Activity list »
1) According to the deep learning notes, what is the family of functions that makes up an architecture parameterized by?
2) In one to three sentences, please explain in what sense the deep learning notes call an architecture "a prior on the function".

***** Extract *****

Optimizing Deep Learning
Mis à jour :
Architectures as priors on function space, initializations as random nonlinear projections
Change of design paradigm:
- Classical ML: design features by hand vs deep learning : meta-design of features : design architectures that are likely to produce features similar to the ones you would have designed by hand
- Architecture: a parameterized family (by the neural network’s weights)
- Note: Still a similar optimization problem (find the best parameterized function), just, in a much wider space (many more parameters)
Architecture
TL; DR: An architecture is a prior on the function, which state what is expressible or not with this architecture.
Despite having a huge capacity, some are often useless (==> probabilistic prior (what is easy to reach or not)).
In classical ML, lots of works on random features + SVM on top (usually from a kernel point of view); random projections. For a neural netwokn with random weights, the features are already good (or not far). Here, random is according to some law, see later.

***** Data provided *****

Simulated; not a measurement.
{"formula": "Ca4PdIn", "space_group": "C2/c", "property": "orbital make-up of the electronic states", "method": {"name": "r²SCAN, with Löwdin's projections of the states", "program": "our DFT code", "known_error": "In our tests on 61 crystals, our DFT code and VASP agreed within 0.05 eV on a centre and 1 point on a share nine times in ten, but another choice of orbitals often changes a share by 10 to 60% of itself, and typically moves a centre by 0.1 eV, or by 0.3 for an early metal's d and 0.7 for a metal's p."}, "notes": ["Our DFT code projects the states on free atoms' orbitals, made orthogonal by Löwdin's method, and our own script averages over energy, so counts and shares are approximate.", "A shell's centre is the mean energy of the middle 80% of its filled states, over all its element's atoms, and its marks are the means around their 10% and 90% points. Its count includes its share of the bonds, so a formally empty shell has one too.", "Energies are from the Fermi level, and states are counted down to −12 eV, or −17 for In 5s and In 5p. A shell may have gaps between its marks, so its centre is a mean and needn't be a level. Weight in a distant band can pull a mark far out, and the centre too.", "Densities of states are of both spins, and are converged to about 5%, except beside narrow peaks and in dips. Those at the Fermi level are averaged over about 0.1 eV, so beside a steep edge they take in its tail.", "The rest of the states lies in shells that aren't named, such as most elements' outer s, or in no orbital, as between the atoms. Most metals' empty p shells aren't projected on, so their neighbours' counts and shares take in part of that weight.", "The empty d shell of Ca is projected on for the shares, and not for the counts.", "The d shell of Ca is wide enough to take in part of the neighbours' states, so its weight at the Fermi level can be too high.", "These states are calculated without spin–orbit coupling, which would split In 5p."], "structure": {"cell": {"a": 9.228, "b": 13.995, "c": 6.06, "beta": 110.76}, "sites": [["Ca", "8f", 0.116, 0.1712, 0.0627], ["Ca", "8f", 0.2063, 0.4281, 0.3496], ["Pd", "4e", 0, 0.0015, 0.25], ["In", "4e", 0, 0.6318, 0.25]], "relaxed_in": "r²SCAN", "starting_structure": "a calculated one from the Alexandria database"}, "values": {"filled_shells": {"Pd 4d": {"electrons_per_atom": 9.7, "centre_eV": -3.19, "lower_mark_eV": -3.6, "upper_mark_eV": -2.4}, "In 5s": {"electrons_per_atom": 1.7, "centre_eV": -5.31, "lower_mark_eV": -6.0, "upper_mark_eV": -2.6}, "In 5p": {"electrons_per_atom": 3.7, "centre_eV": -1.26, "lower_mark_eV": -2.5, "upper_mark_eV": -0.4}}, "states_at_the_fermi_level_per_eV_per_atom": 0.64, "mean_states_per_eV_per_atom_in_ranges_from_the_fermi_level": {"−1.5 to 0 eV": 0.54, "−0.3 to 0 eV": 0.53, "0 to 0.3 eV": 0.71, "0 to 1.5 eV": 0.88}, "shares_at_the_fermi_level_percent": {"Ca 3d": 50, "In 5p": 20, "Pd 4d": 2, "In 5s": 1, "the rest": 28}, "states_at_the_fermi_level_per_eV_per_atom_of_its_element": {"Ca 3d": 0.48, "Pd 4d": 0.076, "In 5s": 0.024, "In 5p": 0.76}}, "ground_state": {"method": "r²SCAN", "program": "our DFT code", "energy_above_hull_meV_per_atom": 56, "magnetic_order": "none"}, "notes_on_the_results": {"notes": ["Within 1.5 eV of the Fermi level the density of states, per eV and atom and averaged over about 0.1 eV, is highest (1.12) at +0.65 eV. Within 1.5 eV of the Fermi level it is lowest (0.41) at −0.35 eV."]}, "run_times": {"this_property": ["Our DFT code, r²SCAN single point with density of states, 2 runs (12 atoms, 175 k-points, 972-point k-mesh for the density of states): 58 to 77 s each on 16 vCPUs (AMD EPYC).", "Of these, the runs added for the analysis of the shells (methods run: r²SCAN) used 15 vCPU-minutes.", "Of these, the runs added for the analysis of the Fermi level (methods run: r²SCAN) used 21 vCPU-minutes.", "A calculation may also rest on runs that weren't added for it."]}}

*****

Responses per task »
1) The neural network's weights.

2) An architecture is a prior on the function because it states what is expressible or not with that architecture. The prior is also probabilistic, concerning what is easy to reach or not.